## TASK DIRECTIONS
Starting from the first line, transcribe the whole listing exactly.

## DATA PROVIDED
=== Section Start ===
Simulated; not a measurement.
{"formula": "SrTiV2O8", "space_group": "C2/m", "property": "refractive index and optical absorption", "method": {"name": "r²SCAN by independent particles, moved to HSE06's gap, without excitons, local fields, phonons or spin–orbit coupling", "program": "dft", "known_error": "In our tests on 54 crystals with direct gaps over 1.2 eV, it missed the refractive index measured below the gap by 3% on average, while Abbe numbers were about a quarter too high, and absorption near the edge was often only half the measured."}, "notes": ["The onsets share the error of HSE06's gap. In our tests on 25 oxides of early transition metals to which it gave 2 to 4 eV, HSE06 missed the measured gap, mostly an edge of absorption, by 0.4 eV on average, and was usually too wide.", "Coordinates of k are in the reciprocal axes of the conventional cell.", "The remaining notes are on the crystal's structure and ground state.", "In our tests on thirteen oxides of pentavalent V, the gap in r²SCAN was from 13% narrower than the measured one to 30% wider, and more often wider."], "caution": "The crystal's structure or ground state is in some doubt; see the notes after the results.", "values": {"refractive_index_at_long_wavelengths": 2.06, "electronic_permittivity": 4.23, "refractive_index_at_589_nm": 2.13, "refractive_index_at_589_nm_by_polarisation": {"at 9° from a": 2.12, "along b": 2.13, "nearly perpendicular to the ab plane": 2.15}, "birefringence_at_long_wavelengths": 0.036, "birefringence_at_589_nm": 0.031, "abbe_number": 19, "onset_of_direct_absorption_at_1_per_μm_eV": 4.04, "onset_above_band_gap_eV": 0.22, "onset_of_direct_absorption_at_10_per_μm_eV": 4.55, "direct_absorption_at_589_nm_per_μm": 0, "efficiency_of_an_ideal_solar_cell_0.5_μm_thick_by_direct_absorption_percent": 0.0}, "structure": {"cell": {"a": 8.569, "b": 5.608, "c": 7.175, "beta": 91.98}, "sites": [["Sr", "2a", 0, 0, 0], ["Ti", "2c", 0, 0, 0.5], ["V", "4i", 0.367, 0, 0.7182], ["O", "4i", 0.2213, 0, 0.5523], ["O", "4i", 0.2962, 0, 0.9287], ["O", "8j", 0.022, 0.2403, 0.3037]], "relaxed_in": "r²SCAN", "starting_structure": "a calculated one, made by putting other elements into a structure from the Materials Project or the Crystallography Open Database and relaxing it with the learned potential PET-OMat"}, "ground_state": {"method": "r²SCAN", "program": "dft", "energy_above_hull_meV_per_atom": 5, "magnetic_order": "none"}, "notes_on_the_results": {"notes": ["Every transition is moved up by 1.11 eV, which makes the least direct gap 3.90 eV, as in HSE06. The band gap in HSE06 is 3.82 eV, and without phonons nothing is absorbed between the two.", "The transition across r²SCAN's least direct gap, at the zone-boundary point k = (0, 0, 0.5), is forbidden or nearly so: its Kane energy 2|p|²/m is under 0.01 eV. The first transition at that point whose mean Kane energy is 1 eV or more lies 1.24 eV higher.", "Some polarisation reaches 1 per μm at 4.01 eV, and at 4.47 eV all of them do, a spread of 0.46 eV. The first polarisation lies along b and the last at 34° from c, 90° apart.", "Up to 11 eV, the mean ε₂, smoothed, has peaks of 6.2 at 5.7 eV, 4.7 at 6.8 eV and 4.8 at 9.3 eV.", "The remaining notes are on the crystal's structure and ground state.", "The crystal lies 5 meV per atom above another structure of this formula, one built by analogy with a form of SrTiP₂O₈, in space group C2/c."]}, "run_times": {"this_property": ["HSE06 single point with band energies (12 atoms, 64 k-points, bands at 4 k-points): 19 s on 16 vCPUs (AMD EPYC).", "r²SCAN single point with independent-particle optics, 2 runs (12 atoms, 96 k-points): 18 s (1 k-point for the optics, 40 empty bands) and 2.7 min (58 empty bands) on 4 vCPUs (AMD EPYC).", "Together these used 17 vCPU-minutes."]}}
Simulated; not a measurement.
{"formula": "YZrIn2", "space_group": "P4/mmm", "property": "Bader charges", "method": {"name": "r²SCAN, with Bader's analysis of the density", "program": "our DFT code", "known_error": "In our tests on over 100 crystals, our DFT code's and VASP's mean charges of an element differed by 0.01 e in the median, and by about 0.3 e at most, in perchlorates, where our DFT code's match a calculation with all the electrons."}, "notes": ["A Bader charge is not an oxidation state: in a salt it's usually smaller, and in an alloy it also counts how the atoms share the space.", "Our own script averages the atoms' charges, and gives any maximum of the density on a bond between two like atoms of a non-metal or metalloid to those atoms.", "Electrons between the atoms, as in an electride, count as an atom's unless the density has a maximum there.", "The remaining notes are on the crystal's structure and ground state.", "r²SCAN can give a metal moments that are too large, or that the real one lacks, and can choose the wrong order."], "caution": "The crystal's structure or ground state is in some doubt; see the notes after the results.", "structure": {"cell": {"a": 3.271, "c": 8.926}, "sites": [["Y", "1a", 0, 0, 0], ["Zr", "1b", 0, 0, 0.5], ["In", "2h", 0.5, 0.5, 0.2614]], "relaxed_in": "r²SCAN", "starting_structure": "a calculated one from the Alexandria database"}, "values": {"mean_charges_e": {"Y": 1.24, "Zr": 0.91, "In": -1.08}, "mean_basin_volumes_Å3": {"Y": 18.3, "Zr": 19.1, "In": 29.1}}, "ground_state": {"method": "r²SCAN", "program": "our DFT code", "energy_above_hull_meV_per_atom": 38, "magnetic_order": "antiferromagnetic", "kind_of_order_is_decided_in_this_method": false}, "notes_on_the_results": {"notes": ["The remaining notes are on the crystal's structure and ground state.", "The magnetic order is undecided, since the lowest states are too close to rank with confidence."]}, "run_times": {"this_property": ["Our DFT code, r²SCAN single point with Bader charges (8 atoms, 1,156 k-points, spin-polarised): 37 s on 16 vCPUs (AMD EPYC)."]}}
=== Section End ===
## WRITTEN RESPONSE
Simulated; not a measurement.
{"formula": "SrTiV2O8", "space_group": "C2/m", "property": "refractive index and optical absorption", "method": {"name": "r²SCAN by independent particles, moved to HSE06's gap, without excitons, local fields, phonons or spin–orbit coupling", "program": "dft", "known_error": "In our tests on 54 crystals with direct gaps over 1.2 eV, it missed the refractive index measured below the gap by 3% on average, while Abbe numbers were about a quarter too high, and absorption near the edge was often only half the measured."}, "notes": ["The onsets share the error of HSE06's gap. In our tests on 25 oxides of early transition metals to which it gave 2 to 4 eV, HSE06 missed the measured gap, mostly an edge of absorption, by 0.4 eV on average, and was usually too wide.", "Coordinates of k are in the reciprocal axes of the conventional cell.", "The remaining notes are on the crystal's structure and ground state.", "In our tests on thirteen oxides of pentavalent V, the gap in r²SCAN was from 13% narrower than the measured one to 30% wider, and more often wider."], "caution": "The crystal's structure or ground state is in some doubt; see the notes after the results.", "values": {"refractive_index_at_long_wavelengths": 2.06, "electronic_permittivity": 4.23, "refractive_index_at_589_nm": 2.13, "refractive_index_at_589_nm_by_polarisation": {"at 9° from a": 2.12, "along b": 2.13, "nearly perpendicular to the ab plane": 2.15}, "birefringence_at_long_wavelengths": 0.036, "birefringence_at_589_nm": 0.031, "abbe_number": 19, "onset_of_direct_absorption_at_1_per_μm_eV": 4.04, "onset_above_band_gap_eV": 0.22, "onset_of_direct_absorption_at_10_per_μm_eV": 4.55, "direct_absorption_at_589_nm_per_μm": 0, "efficiency_of_an_ideal_solar_cell_0.5_μm_thick_by_direct_absorption_percent": 0.0}, "structure": {"cell": {"a": 8.569, "b": 5.608, "c": 7.175, "beta": 91.98}, "sites": [["Sr", "2a", 0, 0, 0], ["Ti", "2c", 0, 0, 0.5], ["V", "4i", 0.367, 0, 0.7182], ["O", "4i", 0.2213, 0, 0.5523], ["O", "4i", 0.2962, 0, 0.9287], ["O", "8j", 0.022, 0.2403, 0.3037]], "relaxed_in": "r²SCAN", "starting_structure": "a calculated one, made by putting other elements into a structure from the Materials Project or the Crystallography Open Database and relaxing it with the learned potential PET-OMat"}, "ground_state": {"method": "r²SCAN", "program": "dft", "energy_above_hull_meV_per_atom": 5, "magnetic_order": "none"}, "notes_on_the_results": {"notes": ["Every transition is moved up by 1.11 eV, which makes the least direct gap 3.90 eV, as in HSE06. The band gap in HSE06 is 3.82 eV, and without phonons nothing is absorbed between the two.", "The transition across r²SCAN's least direct gap, at the zone-boundary point k = (0, 0, 0.5), is forbidden or nearly so: its Kane energy 2|p|²/m is under 0.01 eV. The first transition at that point whose mean Kane energy is 1 eV or more lies 1.24 eV higher.", "Some polarisation reaches 1 per μm at 4.01 eV, and at 4.47 eV all of them do, a spread of 0.46 eV. The first polarisation lies along b and the last at 34° from c, 90° apart.", "Up to 11 eV, the mean ε₂, smoothed, has peaks of 6.2 at 5.7 eV, 4.7 at 6.8 eV and 4.8 at 9.3 eV.", "The remaining notes are on the crystal's structure and ground state.", "The crystal lies 5 meV per atom above another structure of this formula, one built by analogy with a form of SrTiP₂O₈, in space group C2/c."]}, "run_times": {"this_property": ["HSE06 single point with band energies (12 atoms, 64 k-points, bands at 4 k-points): 19 s on 16 vCPUs (AMD EPYC).", "r²SCAN single point with independent-particle optics, 2 runs (12 atoms, 96 k-points): 18 s (1 k-point for the optics, 40 empty bands) and 2.7 min (58 empty bands) on 4 vCPUs (AMD EPYC).", "Together these used 17 vCPU-minutes."]}}
Simulated; not a measurement.
{"formula": "YZrIn2", "space_group": "P4/mmm", "property": "Bader charges", "method": {"name": "r²SCAN, with Bader's analysis of the density", "program": "our DFT code", "known_error": "In our tests on over 100 crystals, our DFT code's and VASP's mean charges of an element differed by 0.01 e in the median, and by about 0.3 e at most, in perchlorates, where our DFT code's match a calculation with all the electrons."}, "notes": ["A Bader charge is not an oxidation state: in a salt it's usually smaller, and in an alloy it also counts how the atoms share the space.", "Our own script averages the atoms' charges, and gives any maximum of the density on a bond between two like atoms of a non-metal or metalloid to those atoms.", "Electrons between the atoms, as in an electride, count as an atom's unless the density has a maximum there.", "The remaining notes are on the crystal's structure and ground state.", "r²SCAN can give a metal moments that are too large, or that the real one lacks, and can choose the wrong order."], "caution": "The crystal's structure or ground state is in some doubt; see the notes after the results.", "structure": {"cell": {"a": 3.271, "c": 8.926}, "sites": [["Y", "1a", 0, 0, 0], ["Zr", "1b", 0, 0, 0.5], ["In", "2h", 0.5, 0.5, 0.2614]], "relaxed_in": "r²SCAN", "starting_structure": "a calculated one from the Alexandria database"}, "values": {"mean_charges_e": {"Y": 1.24, "Zr": 0.91, "In": -1.08}, "mean_basin_volumes_Å3": {"Y": 18.3, "Zr": 19.1, "In": 29.1}}, "ground_state": {"method": "r²SCAN", "program": "our DFT code", "energy_above_hull_meV_per_atom": 38, "magnetic_order": "antiferromagnetic", "kind_of_order_is_decided_in_this_method": false}, "notes_on_the_results": {"notes": ["The remaining notes are on the crystal's structure and ground state.", "The magnetic order is undecided, since the lowest states are too close to rank with confidence."]}, "run_times": {"this_property": ["Our DFT code, r²SCAN single point with Bader charges (8 atoms, 1,156 k-points, spin-polarised): 37 s on 16 vCPUs (AMD EPYC)."]}}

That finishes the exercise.